Editorial: 9/11 events prove lacking at University

With all of the Facebook status updates and tweets on Twitter, we couldn’t help but notice the lack of campus-wide events in memory of 9/11 this year.  Last year’s event, held on a Sunday, was well attended and allowed students a place to gather as a group in memory of those lost in 2001.

While the eleventh anniversary may not seem like as much of a landmark occasion as the tenth anniversary celebrated last year, many students are hesitant to let go of a memorial that greatly affected them.  The campus’s lack of acknowledgement of the day was disappointing for students whose family members and loved ones were impacted by or perished in the attacks over a decade ago.

The generation of students currently on campus can still vividly remember where they were when they learned about the attacks and that memory will stay with them forever.  In ten years, this may not be the case.  Students a decade from now will not remember what happened, where they learned of the event or even how it affected them.

As always, a display of American flags was organized on the uphill side of the Langone Center, but those students who don’t visit the LC on a regular basis didn’t know they were there.  For fraternity men and students who live in the Gateways or downtown Lewisburg, trips to the LC are few and far between, leaving them unaware of the flag decorations.

Because a large number of students at the University are from the east coast, particularly the state of New York, it is disappointing to see that we could so easily forget the effects from that fateful day 11 years ago.
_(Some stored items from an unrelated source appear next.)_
0.653], ["O", 0.866, 0.8925, 0.4352]]}, "structure_after_r2scan": {"lattice_angstrom": [[11.229, 0.0, 0.0], [0.0, 11.229, 0.0], [0.0, 0.0, 33.848]], "sites_fractional": [["Ge", 0.9871, 0.9855, 0.4091], ["Ge", 0.2641, 0.2894, 0.4128], ["Ge", 0.9792, 0.4554, 0.413], ["Ge", 0.2509, 0.7752, 0.4209], ["Ge", 0.4969, 0.9774, 0.4158], ["Ge", 0.7374, 0.2748, 0.4153], ["Ge", 0.4862, 0.4735, 0.4077], ["Ge", 0.7669, 0.7665, 0.4205], ["Ge", 0.3696, 0.1214, 0.3781], ["Ge", 0.3636, 0.628, 0.3775], ["Ge", 0.8574, 0.1246, 0.3743], ["Ge", 0.8752, 0.6201, 0.3777], ["Si", 0.1242, 0.3772, 0.367], ["Si", 0.1293, 0.8757, 0.371], ["Si", 0.6189, 0.3704, 0.3657], ["Si", 0.6254, 0.8642, 0.3736], ["Si", 0.2499, 0.0027, 0.3326], ["Si", 0.2484, 0.5043, 0.3316], ["Si", 0.7434, 0.9948, 0.3326], ["Si", 0.7497, 0.5017, 0.3326], ["Ge", 0.9952, 0.2436, 0.3322], ["Ge", 0.9995, 0.7458, 0.3334], ["Ge", 0.4927, 0.2403, 0.3312], ["Ge", 0.4972, 0.7443, 0.3334], ["Ge", 0.1264, 0.1236, 0.2903], ["Ge", 0.3736, 0.3764, 0.2903], ["Ge", 0.1264, 0.6236, 0.2903], ["Ge", 0.3736, 0.8764, 0.2903], ["Ge", 0.6264, 0.1236, 0.2903], ["Ge", 0.8736, 0.3764, 0.2903], ["Ge", 0.6264, 0.6236, 0.2903], ["Ge", 0.8736, 0.8764, 0.2903], ["Ge", 0.0014, 0.9986, 0.2479], ["Ge", 0.2486, 0.2514, 0.2479], ["Ge", 0.0014, 0.4986, 0.2479], ["Ge", 0.2486, 0.7514, 0.2479], ["Ge", 0.5014, 0.9986, 0.2479], ["Ge", 0.7486, 0.2514, 0.2479], ["Ge", 0.5014, 0.4986, 0.2479], ["Ge", 0.7486, 0.7514, 0.2479], ["Ge", 0.3736, 0.1236, 0.2064], ["Ge", 0.3736, 0.6236, 0.2064], ["Ge", 0.8736, 0.1236, 0.2064], ["Ge", 0.8736, 0.6236, 0.2064], ["Si", 0.1264, 0.3764, 0.2064], ["Si", 0.1264, 0.8764, 0.2064], ["Si", 0.6264, 0.3764, 0.2064], ["Si", 0.6264, 0.8764, 0.2064], ["Si", 0.2486, 0.9986, 0.1659], ["Si", 0.2486, 0.4986, 0.1659], ["Si", 0.7486, 0.9986, 0.1659], ["Si", 0.7486, 0.4986, 0.1659], ["Ge", 0.0014, 0.2514, 0.1659], ["Ge", 0.0014, 0.7514, 0.1659], ["Ge", 0.5014, 0.2514, 0.1659], ["Ge", 0.5014, 0.7514, 0.1659], ["Ge", 0.1264, 0.1236, 0.1244], ["Ge", 0.3736, 0.3764, 0.1244], ["Ge", 0.1264, 0.6236, 0.1244], ["Ge", 0.3736, 0.8764, 0.1244], ["Ge", 0.6264, 0.1236, 0.1244], ["Ge", 0.8736, 0.3764, 0.1244], ["Ge", 0.6264, 0.6236, 0.1244], ["Ge", 0.8736, 0.8764, 0.1244], ["Ge", 0.9912, 0.0041, 0.08], ["Ge", 0.2469, 0.2517, 0.0835], ["Ge", 0.0065, 0.4989, 0.0816], ["Ge", 0.2476, 0.7485, 0.0802], ["Ge", 0.5024, 0.9985, 0.0842], ["Ge", 0.7513, 0.2532, 0.081], ["Ge", 0.5043, 0.5051, 0.0808], ["Ge", 0.7517, 0.7487, 0.0811], ["Ge", 0.3701, 0.1217, 0.0447], ["Ge", 0.3771, 0.6224, 0.0358], ["Ge", 0.8554, 0.1217, 0.0334], ["Ge", 0.8863, 0.6262, 0.039], ["Si", 0.1404, 0.3816, 0.04], ["Si", 0.1232, 0.8838, 0.0417], ["Si", 0.6446, 0.3937, 0.0403], ["Si", 0.6374, 0.8905, 0.0439], ["Si", 0.267, 0.9827, 0.0035], ["Si", 0.2979, 0.4567, 0.9967], ["Si", 0.7147, 0.1012, 0.976], ["Si", 0.7944, 0.4863, 0.9952], ["Ge", 0.9971, 0.2688, 0.0029], ["Ge", 0.0109, 0.7592, 0.9976], ["Ge", 0.5034, 0.2602, 0.0137], ["Ge", 0.4892, 0.7897, 0.0053], ["Mg", 0.8377, 0.6868, 0.9232], ["O", 0.2513, 0.4599, 0.6735], ["Ge", 0.6223, 0.8747, 0.9292], ["O", 0.7807, 0.3583, 0.6567], ["O", 0.1895, 0.1977, 0.7298], ["Mg", 0.7803, 0.0805, 0.6993], ["O", 0.1732, 0.2661, 0.4548], ["O", 0.4322, 0.6246, 0.6461], ["O", 0.7806, 0.1767, 0.9411], ["Ge", 0.9122, 0.4664, 0.7703], ["O", 0.6727, 0.6888, 0.6563], ["Ge", 0.5567, 0.6858, 0.6209], ["Ge", 0.1166, 0.1118, 0.9319], ["O", 0.5409, 0.0781, 0.554], ["Mg", 0.6806, 0.6189, 0.7676], ["Ge", 0.4786, 0.5128, 0.5521], ["O", 0.8654, 0.0178, 0.5797], ["Ge", 0.1627, 0.0731, 0.8383], ["Mg", 0.0333, 0.5874, 0.8644], ["O", 0.0636, 0.7267, 0.7377], ["Ge", 0.2979, 0.6649, 0.8477], ["O", 0.8891, 0.3384, 0.8023], ["Ge", 0.1935, 0.5514, 0.5574], ["O", 0.1337, 0.4278, 0.5893], ["Ge", 0.6495, 0.5771, 0.483], ["O", 0.5349, 0.5201, 0.7798], ["O", 0.2017, 0.8423, 0.7846], ["O", 0.3746, 0.0982, 0.4828], ["O", 0.1118, 0.1148, 0.6596], ["Mg", 0.8998, 0.8987, 0.8508], ["N", 0.8985, 0.2697, 0.8793], ["O", 0.8569, 0.8812, 0.7929], ["O", 0.4323, 0.8885, 0.7598], ["Ge", 0.0696, 0.1158, 0.711], ["N", 0.8491, 0.5976, 0.7881], ["O", 0.9319, 0.1937, 0.7209], ["N", 0.1196, 0.6908, 0.5608], ["O", 0.6861, 0.0225, 0.7467], ["Mg", 0.1663, 0.3687, 0.7161], ["O", 0.9477, 0.8742, 0.5191], ["O", 0.0369, 0.9702, 0.7223], ["O", 0.3454, 0.5515, 0.5741], ["Mg", 0.0242, 0.8849, 0.7723], ["O", 0.1728, 0.7393, 0.4616], 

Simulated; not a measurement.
{"formula": "LiInS2", "space_group": "Pna2_1", "property": "Bader charges", "method": {"name": "r²SCAN, with Bader's analysis of the density", "program": "our DFT code", "known_error": "In our tests on over 100 crystals, our DFT code's and VASP's mean charges of an element differed by 0.01 e in the median, and by about 0.3 e at most, in perchlorates, where our DFT code's match a calculation with all the electrons."}, "notes": ["A Bader charge is not an oxidation state: in a salt it's usually smaller, and in an alloy it also counts how the atoms share the space.", "Our own script averages the atoms' charges, and gives any maximum of the density on a bond between two like atoms of a non-metal or metalloid to those atoms.", "The remaining notes are on the crystal's structure and ground state.", "The gap in r²SCAN is typically 20 to 30% too narrow, by our tests."], "values": {"mean_charges_e": {"Li": 0.89, "In": 1.36, "S": -1.12}, "mean_basin_volumes_Å3": {"Li": 3.7, "In": 18.9, "S": 34.5}}, "structure": {"cell": {"a": 6.934, "b": 8.095, "c": 6.527}, "sites": [["Li", "4a", 0.0852, 0.1242, 0], ["In", "4a", 0.0812, 0.6256, 0.0019], ["S", "4a", 0.081, 0.6279, 0.3818], ["S", "4a", 0.083, 0.1231, 0.3751]], "relaxed_in": "r²SCAN", "starting_structure": "a measured one from the Crystallography Open Database"}, "ground_state": {"method": "r²SCAN", "program": "our DFT code", "energy_above_hull_meV_per_atom": 0, "magnetic_order": "none"}, "run_times": {"this_property": ["Our DFT code, r²SCAN single point with Bader charges (16 atoms, 120 k-points): 27 s on 4 vCPUs (AMD EPYC)."]}}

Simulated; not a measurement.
{"formula": "SrSbSe2F", "space_group": "P4/nmm", "property": "Bader charges", "method": {"name": "r²SCAN+rVV10, with Bader's analysis of the density", "program": "our DFT code", "known_error": "In our tests on over 100 crystals, our DFT code's and VASP's mean charges of an element differed by 0.01 e in the median, and by about 0.3 e at most, in perchlorates, where our DFT code's match a calculation with all the electrons."}, "notes": ["Sites are numbered by element in the order of the structure's list, and are given only where an element's atoms differ by 0.05 e or more.", "A Bader charge is not an oxidation state: in a salt it's usually smaller, and in an alloy it also counts how the atoms share the space.", "Our own script averages the atoms' charges, and gives any maximum of the density on a bond between two like atoms of a non-metal or metalloid to those atoms.", "Electrons between the atoms, as in an electride, count as an atom's unless the density has a maximum there.", "The values leave out spin–orbit coupling.", "The remaining notes are on the crystal's structure and ground state.", "The ground state's two gaps alone don't show whether spin–orbit coupling has inverted the bands."], "caution": "The crystal's structure or ground state is in some doubt; see the notes after the results.", "values": {"mean_charges_e": {"Sr": 1.62, "Sb": 1.01, "Se": -0.88, "F": -0.86}, "charges_of_unlike_sites_e": {"Se1": -0.72, "Se2": -1.04}, "mean_basin_volumes_Å3": {"Sr": 17.1, "Sb": 23.6, "Se": 32.5, "F": 13.6}}, "structure": {"origin_choice": 2, "cell": {"a": 4.082, "c": 14.318}, "sites": [["Sr", "2c", 0.25, 0.25, 0.099], ["Sb", "2c", 0.25, 0.25, 0.633], ["Se", "2c", 0.25, 0.25, 0.3895], ["Se", "2c", 0.25, 0.25, 0.8094], ["F", "2a", 0.75, 0.25, 0]], "relaxed_in": "r²SCAN+rVV10", "starting_structure": "a calculated one from the Materials Project"}, "ground_state": {"method": "r²SCAN+rVV10", "program": "our DFT code", "energy_above_hull_meV_per_atom": 0, "magnetic_order": "none"}, "notes_on_the_results": {"notes": ["The remaining notes are on the crystal's structure and ground state.", "The ground state's bands, in r²SCAN+rVV10, touch or overlap only slightly, and that functional can close a real gap."]}, "run_times": {"this_property": ["Our DFT code, r²SCAN+rVV10 single point with Bader charges (10 atoms, 243 k-points): 10 s on 4 vCPUs (AMD EPYC)."]}}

In addition to geographic proximity to the event, we have cultural proximity on this campus as well.  There is a thriving ROTC program and many students who come from military backgrounds.

Beyond the lack of recognition here on campus, the United States nationwide has dropped the ball.  The New York Times has come under fire for choosing not to print any 9/11 related content of their front page.  However, other news organizations chose to print articles pointing out the loss of reverence associated with events around the country.  More of the events are centered around the upcoming election season and those who speak loudly, rather than on the sacrifices the military makes on the country’s behalf.

Perhaps the Times has it right.  Maybe it is time for the country to move past an event over a decade old and look to the future.  After all, if we were still commemorating every tragic event in history, we’d still be having days of silence for the bombing of Pearl Harbor and the assassination of JFK.